Moral values of the two systems are incompatible.
In socialism, the moral value is that it is "right", "fair" or "just" to take money from one person and give it to another. It is the belief that some people have a claim in the work of others.
In libertarianism the moral value is that it is "right", "fair" or "just" that a person gets to keep the fruits of their labor. It is the belief that people have no claim on the work of others.
Practical matters, like how the transfer of wealth is done in socialism, are totally secondary. Obviously you could make arguments for the "lesser evil" of non-coercive methods.
I think the basic moral values of the two systems are similar, it's just that socialists have a different definition of "fruits of labor". When they take from the rich and give to the poor, the justification is that it never belonged to the rich in the first place.

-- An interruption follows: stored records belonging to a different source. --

First-principles data

compound & theory & Pt Hirshfeld charge (first reactant) [e] & second reactant's reacting Cl–H bond length [Å] & BO_Mayer(Cl–H) of the reacting bond in reactant 2 & charge on the chlorine centre in the second reactant by Hirshfeld partitioning [e] \\
\hline
the gas-phase oxidative addition PtCl2(CO)2 + HCl → PtHCl3(CO)2 & ωB97X-D3(BJ) & 0.33 & 1.28 & 0.99 & -0.13 \\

DFT results

orthorhombic SiS2 (space group Ibam) | PBE+D3 | m$_{e}$* 0.94 m0
HfGeO$_{4}$ (space group Cmmm) | LAK | m$_{e}$* 0.38 m0
ordered Hf$_{0.5}$Zr$_{0.5}$GeO$_{4}$ (space group C222) | r²SCAN | m$_{e}$* 0.55 m0
ScInAl$_{2}$As$_{4}$ (space group P3m1), +0.75% biaxial strain in the (0001) plane | LDA | m$_{e}$* 0.87 m0
NaMgBO$_{3}$ (space group C2/c), -0.5% uniaxial strain along [100] | GLLB-SC | m$_{e}$* 0.52 m0
MgIr$_{2}$O$_{4}$ (space group Fd-3m), +3% biaxial strain in the (001) plane | PBE (remark: doubtful) | m$_{e}$* 0.54 m0
RbNaAu6S4 (space group Cm) | PBEsol | m$_{e}$* 0.35 m0
HgZnPI (space group Pmm2), +2% biaxial strain in the (001) plane, other dimensions held | PBEsol | m$_{e}$* 0.15 m0
alpha-Ga2O3 (space group R-3c) | LDA | m$_{e}$* 0.23 m0; vs lab value: Ga2O3 (alpha (corundum, rhombohedral), R-3c): electron mass 0.297 m_e (film, in the basal plane, infrared ellipsometry)
CsRbHfI6 (space group F-43m) | PBEsol (remark: doubtful) | m$_{e}$* 0.92 m0
3R-MoS$_{2}$, +0.75% shear strain between [0001] and [11-20] | PBE+D3(BJ) (remark: doubtful: the result may have an error that comes from the set-up or the analysis) | m$_{e}$* 0.62 m0; vs lab value: MoS2 (P63/mmc): electron mass 0.85 m_e (approximate, electron-doped surface layer, density of order 1e13 cm-2, ARPES)
Ba$_{2}$AlNbO$_{6}$ (space group Fm-3m) | r²SCAN (remark: doubtful) | m$_{e}$* 1.10 m0
CsSrCl3 (space group P1) | revPBE+D3(BJ) | m$_{e}$* 0.44 m0
K$_{5}$AgS$_{3}$ (space group P-62m) | r²SCAN+rVV10 | m$_{e}$* 0.34 m0
GeInSbTe$_{4}$, 2D sheet, on the lattice of GeBiSbTe4 | PBE | m$_{e}$* 0.25 m0
B$_{2}$NP (space group P-6m2), at 1 GPa | LDA | m$_{e}$* 0.10 m0
CaZnSeTe (space group P3m1) | PBEsol | m$_{e}$* 0.13 m0
InGaAl2O6 (space group Cm), +0.75% shear strain between [001] and [010] | r²SCAN | m$_{e}$* 0.32 m0
Y3In5N8 (space group Cmm2) | rVV10 | m$_{e}$* 0.18 m0
cuprite Cu$_{2}$O | PBEsol+D3(BJ) | m$_{e}$* 0.94 m0; vs lab value: electron mass 0.99 m_e (cuprite, polaron mass, uncorrected)
Li$_{2}$GeTeO$_{6}$ (space group R3), -1% biaxial strain in the (0001) plane | PBE | m$_{e}$* 0.54 m0
ordered W$_{0.5}$Mo$_{0.5}$O$_{3}$ (space group Cmm2), -3% uniaxial strain along [001] | PBE (remark: doubtful) | m$_{e}$* 0.51 m0
B1 MgO | PBEsol+D3(BJ) | m$_{e}$* 0.34 m0
TaNbS$_{5}$ (space group Pmn2$_{1}$) | MS2 (remark: doubtful) | m$_{e}$* 0.95 m0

DFT results

According to HISS, rhombohedral Lu$_{2}$C (space group R$\bar{3}$m) has an incompressibility of 82 GPa.
At the PBEsol level, cubic IrV$_{7}$ (space group Im$\bar{3}$m) shows an incompressibility of 230 GPa.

Simulation summary

Al₃PAsSb (010) [Cm], film thickness 8.2 Å
functional: DFT (PBE)
ionisation energy: 5.17 eV

rock-salt CdS [Fm-3m], neutral Cd-on-S antisite, 32-atom cell
functional: DFT (PBEsol)
average outward relaxation of the first-neighbor shell around the defect: 0.153 Å
largest host-atom relaxation distance: 0.153 Å

scandium indium nitride (Sc₂InN₃) [P3̄m1]
functional: DFT (PBE)
volume per atom: 12.0 A^3/atom

fcc scandium
functional: DFT (PBEsol)
density of electronic states g(E) within roughly 0.4 eV on either side of the Fermi level: 1.795 states/eV per atom
polycrystalline shear modulus in the Voigt-Reuss-Hill approximation: 25.75 GPa
modulus of elasticity (Hill average): 66.74 GPa
elastic constant C11: 74.22 GPa
elastic constant C12: 44.75 GPa
elastic constant C44: 37.41 GPa
lab value: Sc (hcp, P63/mmc): Young's modulus 75.5 GPa; Sc (hexagonal, P63/mmc): shear modulus 29.1 GPa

Rb2VFeF8 in P2/c, monoclinic was studied in PBE+U, where its volume equals 16 Å³/atom.
Within RPBE, NiB in P63/mmc (+2% biaxial strain in the (0001) plane) is found to have a volume of 9 Å³/atom. Experimentally, unstrained NiB (Cmcm) has a volume of 8.02 Å³/atom (diffraction).
MoWN2 in P-3m1 was studied in r2SCAN, where its volume equals 10 Å³/atom.
Within MACE-MPA-0+D3(BJ) (machine-learned potential), diantimony triselenide in Pnma, orthorhombic is found to have a volume of 27 Å³/atom. In the lab, it shows a volume of 27.09 Å³/atom (diffraction).
HfSnS4 in Imma, orthorhombic was studied in MACE-MPA-0 (machine-learned potential), where its volume equals 24 Å³/atom.
gamma-tin difluoride was studied in PBEsol, where its volume equals 17 Å³/atom. Experimentally, SnF2 (P212121) has a volume of 18.11 Å³/atom (diffraction).
Within r²SCAN+D3(BJ), Pt4S3Se5 in P3m1 (+1.2% biaxial strain in the (0001) plane) is found to have a volume of 20 Å³/atom.
Ta3GeSi5 in Cm, monoclinic was studied in PET-OMat-S (machine-learned potential), where its volume equals 15 Å³/atom.
Within PBE+D3(BJ), ZrNBr in Pmmn (-1.6% biaxial strain in the (001) plane) is found to have a volume of 21 Å³/atom. In the lab, unstrained ZrNBr (Pmmn) shows a volume of 21.37 Å³/atom (diffraction).
Within MACE-MPA-0 (machine-learned potential), ErNi2B2C in I4/mmm is found to have a volume of 11 Å³/atom.
Within r2SCAN, ZrSi3C2Ge2 in Cmm2, orthorhombic (at 5 GPa) is found to have a volume of 16 Å³/atom.
cubic perovskite PbSnO3 in Pm-3m was studied in revPBE, where its volume equals 15 Å³/atom. In experiments on PbSnO3 (Fd-3m), the volume is 15.39 Å³/atom (diffraction).
Within LDA, WCrGe2Si2 in Amm2, orthorhombic (+2% biaxial strain in the (100) plane) is found to have a volume of 14 Å³/atom.
ordered W0.5Mo0.5Se2 in P-6m2, hexagonal was studied in r²SCAN+rVV10, where its volume equals 21 Å³/atom.
ordered ZnSe0.6Te0.4 in Imm2, orthorhombic (+1% uniaxial strain along [001]) was studied in SevenNet-0 (machine-learned potential), where its volume equals 26 Å³/atom.
ordered In0.75Ga0.25P0.5As0.5 in R3m, rhombohedral was studied in vdW-DF-C09, where its volume equals 26 Å³/atom.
Calculated properties

tetragonal PSn, (101)-oriented surface, outermost layer Sn, subsurface P and, on the other side, outermost layer P, subsurface Sn; r2SCAN; mean surface energy 0.35 J/m²; mean tensile surface stress averaged over directions 0.7 N/m
Ba<sub>3</sub>Zn<sub>4</sub>Si<sub>2</sub> (barium zinc silicide) in C2/m, no. 12, (100)-oriented surface, outermost layer Ba, subsurface Zn and Si and, on the other side, outermost layer Zn, subsurface Si; r2SCAN; mean surface energy 0.71 J/m²; mean tensile surface stress averaged over directions 0.1 N/m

Calculated properties

Rb₂PdCl₃F (Amm2) was studied in r2SCAN+rVV10, where its calculated energy band gap equals 1.80 eV.

Ba₂MnS₃ (Pnma) was studied in HSE06 hybrid DFT, where its calculated energy band gap equals 2.78 eV.

Within HSE06 hybrid DFT, MgPtCm₂O₆ (P2₁/c) is found to have a calculated energy band gap of 3.81 eV.

Ba₂YCrO₆ (Fm-3m) was studied in HSE06 hybrid DFT, where its calculated energy band gap equals 1.85 eV.

Within HSE06 hybrid DFT, CsHg₂F₇ (Cmmm) is found to have a calculated energy band gap of 0.00 eV.

La7AgMn8O24 (Pm-3m) was studied in HSE06 hybrid DFT, where its calculated energy band gap equals 0.00 eV.

Within HSE06 hybrid DFT, RhSbO₄ (Imma) is found to have a calculated energy band gap of 3.31 eV.

PtGa₈O₈ (Fm-3m) was studied in HSE06 hybrid DFT, where its calculated energy band gap equals 2.89 eV.

Within HSE06 hybrid DFT, LiAuCm4O8 (Cmmm) is found to have a calculated energy band gap of 2.67 eV.

Ce₄ON₃ (Cmmm) was studied in HSE06 hybrid DFT, where its calculated energy band gap equals 0.00 eV.

CaB₄Se₇ (Pmn2₁) was studied in r2SCAN meta-GGA, where its calculated energy band gap equals 2.63 eV.

Ti₂Pd₂Zn₃ (C2/m) was studied in r2SCAN meta-GGA, where its calculated energy band gap equals 0.00 eV.

Within HSE06 hybrid DFT, CrSn2F6 (C2/c) is found to have a calculated energy band gap of 3.15 eV.

C18H13BrN2O2 (Pc) was studied in HSE06 hybrid DFT, where its calculated energy band gap equals 2.66 eV.

Within HSE06 hybrid DFT, PbZrF6 (Fm-3m) is found to have a calculated energy band gap of 6.93 eV.

Within HSE06 hybrid DFT, Li₂MgH₄ (Pbam) is found to have a calculated energy band gap of 4.57 eV.

C₁₈H₁₂CuS₁₂ (P-1) was studied in HSE06 hybrid DFT, where its calculated energy band gap equals 0.26 eV.

Within HSE06 hybrid DFT, Y₄C₇ (P2₁/c) is found to have a calculated energy band gap of 0.31 eV.

Within HSE06 hybrid DFT, AgTiF₅ (C2/c) is found to have a calculated energy band gap of 3.41 eV.

C₄H₈N₂O₂ (Pbca) was studied in HSE06 hybrid DFT, where its calculated energy band gap equals 6.04 eV.

Within HSE06 hybrid DFT, VMoTe₄ (P-6m2) is found to have a calculated energy band gap of 0.47 eV.

Cs3Nb2S11 (P21/c) was studied in HSE06 hybrid DFT, where its calculated energy band gap equals 2.39 eV.

TiMo₂S₄ (C2/m) was studied in HSE06 hybrid DFT, where its calculated energy band gap equals 0.30 eV.

Within HSE06 hybrid DFT, SrLaAsTe (R3m) is found to have a calculated energy band gap of 1.32 eV.

Th₆AsP₂S₃ (C2/m) was studied in r2SCAN meta-GGA, where its calculated energy band gap equals 0.00 eV.

lithium chromate(V) (Li₃CrO₄) (Pc) was studied in HSE06 hybrid DFT, where its calculated energy band gap equals 2.38 eV.

Within HSE06 hybrid DFT, SrCa₇Mn₅Ti₃O₂₄ (Cm) is found to have a calculated energy band gap of 1.96 eV.

C₁₂H₁₂CdCl₂N₄ (P-1) was studied in HSE06 hybrid DFT, where its calculated energy band gap equals 4.51 eV.

Y₄N₂S (C2/m) was studied in HSE06 hybrid DFT, where its calculated energy band gap equals 0.00 eV.

Ag₃UBr₂Cl₆ (C2/m) was studied in HSE06 hybrid DFT, where its calculated energy band gap equals 1.88 eV.

AcPd2Al3 (P6/mmm) was studied in r2SCAN meta-GGA, where its calculated energy band gap equals 0.00 eV.

K₂Np(BO₃)₂ (R-3m) was studied in HSE06 hybrid DFT, where its calculated energy band gap equals 3.73 eV.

Calculated properties

When HgZn<sub>3</sub>Se<sub>4</sub> (mercury zinc selenide) in Cm, No. 8 is calculated with r2SCAN+D4, the formation enthalpy is -0.7 eV/atom. When a Cr-on-Sc substitution (Cr<sub>Sc</sub>) in 2H-CuScO<sub>2</sub> (12.5% Cr) is calculated with HISS, the theoretical largest energy gap near the Fermi level is 4.247 eV, the theoretical occupied-unoccupied gap is 4.247 eV, the total spin moment m<sub>s</sub> of the cell is 3 μ_B and the largest local magnetic moment (spin contribution) is 2.677 μ_B. As measured, undoped CuScO2 (phase not stated) has a band gap of 3.5 eV. When Zr<sub>2</sub>Rh<sub>2</sub>Au intermetallic in P4/mbm, No. 127 is calculated with r²SCAN, the lattice constant a is 7.401 Å and the c lattice constant is 3.273 Å. We ran rVV10 on a Te-on-S substitution (Te<sub>S</sub>) (site 4 of 4) in Pt<sub>3</sub>TaS<sub>4</sub>Se<sub>4</sub> in P3m1, No. 156 (1 in 12) and found that its near-Fermi-level density of states (DOS, window half-width ≈ 0.4 eV) is 0.275 states/eV per atom. When the (100) facet of FrAuSe (francium gold selenide) in Cmcm, No. 63 (3.6 Å film) is calculated with HSE, the average nearest-neighbor distance is 2.807 Å, the slab thickness between the outermost nuclei is 0.000 Å and the minimum atomic pair distance r<sub>min</sub> is 2.451 Å. We ran LDA on a neutral vacancy on the O sublattice (V<sub>O</sub>) (site 2 of 2) in cadmium monoxide in P6<sub>3</sub>mc, No. 186 (32-atom cell) and found that its theoretical largest energy gap near the Fermi level is 0.281 eV and its theoretical occupied-unoccupied gap is 0.281 eV. In experiments on undoped CdO (Fm-3m), the band gap is 0.8 eV. When Cu<sub>2</sub>GeSeTe<sub>2</sub> in Imm2, No. 44 is calculated with TM (remark: doubtful: it includes the strain energy of another functional's geometry), the formation enthalpy is 0.0 eV/atom. We ran HSE on the (110) facet of Ta<sub>3</sub>Nb<sub>4</sub>Mn intermetallic in P4/mmm, No. 123 (4.5 Å film) (remark: doubtful: the cells may be in different spin or electronic states, so their differences needn't come from the stated change) and found that its total magnetic moment per atom is 0.2 μ_B/atom. When the (100) surface of Cd2SeTe in P4/nmm (4.2 Å film) is calculated with HSE, the theoretical electronic band gap is 1.4 eV. When a neutral Mg antisite on the Zn site (Mg<sub>Zn</sub>) (site 4 of 5) in Zn<sub>5</sub>MgSSe<sub>5</sub> in Pm, No. 6 (24-atom cell, from the pure elements) is calculated with PET-OMAD-S (machine-learned potential), the ΔE<sub>f</sub> is -1.0 eV. We ran MEAM (force field) on the (110) surface of Co2NiAl3 in P4/mmm (8.0 Å film) and found that its surface energy γ is 1.6 J/m². When the (11-20) facet of BaLaPd<sub>2</sub>Sb<sub>2</sub> (barium lanthanum palladium antimonide) in P-3m1, No. 164 (6.8 Å film) is calculated with r²SCAN, the surface energy γ is 1.0 J/m².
Calculated properties

| Formula | Space group | Theory | Result |
|---|---|---|---|
| orthorhombic Sc3Si3H2 | Cmcm, No. 63 | DFT (PBEsol) | mass density 3.44 g/cc; density of states at the Fermi energy 0.33 per eV per atom |
| Mo3Re | Fm-3m | r2SCAN with the coupling to phonons | r2SCAN Sommerfeld coefficient 16.08 mJ/(mol K²) |
| Hg(IO3)2 | P21/c | r2SCAN+rVV10 | magnetic moment per atom 0.00 μ_B/atom |
| monoclinic InTlCl2 | P2_1/m, No. 11 | r2SCAN+rVV10 | calculated Eg 1.84 eV |
| Pb3SnSe3I2 | P3m1 | hybrid DFT (HSE06) | calculated direct gap Eg^dir 1.08 eV |
| orthorhombic Sn2OF2 | Amm2, No. 38 | r2SCAN+rVV10 | heat of formation -1.92 eV per atom |
| tetragonal GaAgSiSe4 | I-4, No. 82 | r2SCAN+rVV10 | magnetic moment per atom 0.00 μ_B/atom |
| orthorhombic InYBaTe3 | Imm2, No. 44 | PBE, averaged at 300 K | average hole effective mass 0.40 m₀ |
| RuGa2Sn | P42/mnm | DFT (r2SCAN) | signed spin polarisation of the current (majority +, minority −) 0.0 %; lowest intraband plasma frequency over all polarization directions 0.78 eV; largest plasma energy ħω_p along any direction 1.27 eV; resistivity–MFP product 105.9 10⁻¹⁶ Ω m²; ρ × λ (best axis) 66.9 10⁻¹⁶ Ω m²; ρ0λ along the worst transport axis 149.5 10⁻¹⁶ Ω m² |
| orthorhombic SnGa2As2 | Imm2, No. 44 | DFT (r2SCAN) | mass density 5.40 g/cc; energy above the lowest-energy combination of other phases 81 meV atom⁻¹; atomisation energy per atom 3.22 eV per atom; density of states at the Fermi energy 0.01 per eV per atom |
| hexagonal SrLiSb | P-6m2, No. 187 | r2SCAN+rVV10 | magnetic moment per atom 0.00 μ_B/atom |
| Ag4I3Br | Pm-3m | an optimally tuned hybrid (PBE-based) | SR exact-exchange weight from optimal tuning 35.6 %; quadratic spread of the Wannier function used to tune the functional 2.52 Å² |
First-principles data

With linear response in r2SCAN, we obtain for divanadium carbide (space group P-3m1, No. 164) an electron-phonon coupling strength of 0.18.
Calculations on chalcopyrite MgSiAs2 (space group I-42d) with DFT-HSE06 yield an electron Fermi-surface complexity factor calculated with the HSE06 hybrid functional of 1, a HSE06 conduction-band effective mass in the light-mass direction of 0.33 mₑ, a m_e* (HSE06, heaviest direction) of 0.39 mₑ, a HSE06 minimum direct CB1–CB2 splitting near the CBM of 0.73 eV, an assured N_v*K* for electrons (HSE06) of 1 and an assured HSE06 electron DOS effective mass of 0.34 mₑ.
Calculations on ilmenite sodium bismuthate (space group R-3, No. 148) with r2SCAN+rVV10 yield a maximum directional lattice thermal conductivity at room temperature from the Boltzmann transport equation with r2SCAN of 6.98 W/(m K).
With r2SCANh, we obtain for KLaO2 (space group R-3m, No. 166) an E_form of -2.9 eV/atom.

The problem with political ideologies, and that includes socialism and libertarianism, is that they base their arguments on ill-defined and messy terms and then at the end they pop out suspiciously clean and elegant conclusions. For example: What does "fruits of labor" actually mean? Labor is just another word for "doing stuff". Sure, if you do stuff it has consequences, but how do you decide which of those consequences are "fruits"?
Elegant moral theories that claim to have a definite answer for every conceivable moral problem should be taken with a grain of salt. Especially if they are based on verbal arguments alone. The human language is incapable of capturing the complexities of the real world.
That's why I don't do ideology. I treat each moral problem individually, based on reason, evidence, and intuitive morality.